Work to be completed:
In the forum thread about Pioreactor workers not connecting, which release did the poster update the cluster to?

Page extract:
Pioreactor workers not connecting on newest version

DonalC · May 24, 2024, 7:09pm

Hi all,

I recently updated my cluster to release 24.5.22, and when I did this all my active worker Pioreactors disconnected and no longer show up in the inventory (not just that they are unassigned). I’ve tried power cycling my cluster leader and multiple different workers, reflashing workers, and adding from the UI or command line, but I cannot get any of my workers to be added. When I try to add from the UI, I get the error:

"Unable to complete connection. The following error occurred: ... ERROR [add_pioreactor] Did not add
Pioreactor to backende[0m Traceback (most recent call last): File "/usr/local/lib/python3.11/dist
packages/pioreactor/cluster_management/__init__.py", line 110, in add_worker result.raise_for_status()

Source material:
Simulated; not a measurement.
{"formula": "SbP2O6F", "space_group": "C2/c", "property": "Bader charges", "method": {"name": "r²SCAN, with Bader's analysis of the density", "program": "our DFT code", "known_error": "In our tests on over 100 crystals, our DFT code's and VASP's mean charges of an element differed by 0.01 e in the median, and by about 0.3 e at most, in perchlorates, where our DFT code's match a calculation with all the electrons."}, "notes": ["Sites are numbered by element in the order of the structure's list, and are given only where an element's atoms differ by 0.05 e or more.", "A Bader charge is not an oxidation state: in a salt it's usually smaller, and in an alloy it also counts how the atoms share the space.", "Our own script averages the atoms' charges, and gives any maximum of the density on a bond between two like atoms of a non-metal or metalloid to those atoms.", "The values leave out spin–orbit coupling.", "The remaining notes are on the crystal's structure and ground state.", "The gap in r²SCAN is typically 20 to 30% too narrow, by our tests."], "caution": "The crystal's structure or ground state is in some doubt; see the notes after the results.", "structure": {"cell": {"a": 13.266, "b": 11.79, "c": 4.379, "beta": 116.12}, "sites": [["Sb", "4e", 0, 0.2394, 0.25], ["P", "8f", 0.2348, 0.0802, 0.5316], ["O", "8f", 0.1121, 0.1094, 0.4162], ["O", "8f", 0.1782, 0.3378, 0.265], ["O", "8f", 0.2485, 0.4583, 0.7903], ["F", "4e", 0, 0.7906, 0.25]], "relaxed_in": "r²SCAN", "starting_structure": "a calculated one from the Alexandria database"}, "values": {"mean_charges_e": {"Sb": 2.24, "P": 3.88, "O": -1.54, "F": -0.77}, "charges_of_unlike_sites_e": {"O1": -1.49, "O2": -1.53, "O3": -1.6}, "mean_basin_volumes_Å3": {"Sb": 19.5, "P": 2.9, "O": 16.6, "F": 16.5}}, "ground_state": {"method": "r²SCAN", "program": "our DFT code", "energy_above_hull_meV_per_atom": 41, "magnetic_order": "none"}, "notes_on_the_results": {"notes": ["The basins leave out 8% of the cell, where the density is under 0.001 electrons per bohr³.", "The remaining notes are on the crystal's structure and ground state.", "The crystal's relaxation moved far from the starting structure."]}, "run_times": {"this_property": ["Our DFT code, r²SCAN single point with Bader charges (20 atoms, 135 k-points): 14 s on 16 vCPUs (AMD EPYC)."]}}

...

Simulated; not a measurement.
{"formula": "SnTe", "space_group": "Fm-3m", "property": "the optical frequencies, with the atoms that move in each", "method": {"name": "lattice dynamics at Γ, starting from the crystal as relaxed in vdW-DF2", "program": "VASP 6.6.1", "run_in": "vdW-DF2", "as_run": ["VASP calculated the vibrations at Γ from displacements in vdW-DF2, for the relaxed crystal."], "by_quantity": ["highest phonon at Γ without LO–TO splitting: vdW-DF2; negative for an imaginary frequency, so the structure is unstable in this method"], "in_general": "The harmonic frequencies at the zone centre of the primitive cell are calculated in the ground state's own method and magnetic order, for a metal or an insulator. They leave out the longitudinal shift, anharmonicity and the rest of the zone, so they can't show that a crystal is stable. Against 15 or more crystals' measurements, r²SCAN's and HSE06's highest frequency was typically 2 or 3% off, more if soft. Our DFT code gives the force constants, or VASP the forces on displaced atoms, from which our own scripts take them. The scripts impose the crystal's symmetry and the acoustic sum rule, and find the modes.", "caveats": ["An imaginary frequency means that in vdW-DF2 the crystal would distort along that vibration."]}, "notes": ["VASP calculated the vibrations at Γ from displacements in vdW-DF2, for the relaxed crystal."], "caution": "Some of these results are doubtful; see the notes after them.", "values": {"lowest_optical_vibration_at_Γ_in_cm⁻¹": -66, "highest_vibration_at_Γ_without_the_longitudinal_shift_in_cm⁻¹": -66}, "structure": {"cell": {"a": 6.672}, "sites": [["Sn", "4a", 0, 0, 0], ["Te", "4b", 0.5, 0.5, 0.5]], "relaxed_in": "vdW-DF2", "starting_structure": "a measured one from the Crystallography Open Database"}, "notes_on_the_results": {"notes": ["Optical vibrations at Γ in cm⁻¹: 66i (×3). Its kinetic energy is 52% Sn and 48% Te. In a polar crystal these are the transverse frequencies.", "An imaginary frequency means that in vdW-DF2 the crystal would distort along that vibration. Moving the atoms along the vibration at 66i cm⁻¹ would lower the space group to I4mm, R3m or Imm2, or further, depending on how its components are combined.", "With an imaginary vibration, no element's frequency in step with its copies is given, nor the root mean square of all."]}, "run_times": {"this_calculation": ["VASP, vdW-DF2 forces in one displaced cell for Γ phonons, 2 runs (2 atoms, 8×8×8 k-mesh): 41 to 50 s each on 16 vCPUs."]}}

Task response:
Release 24.5.22.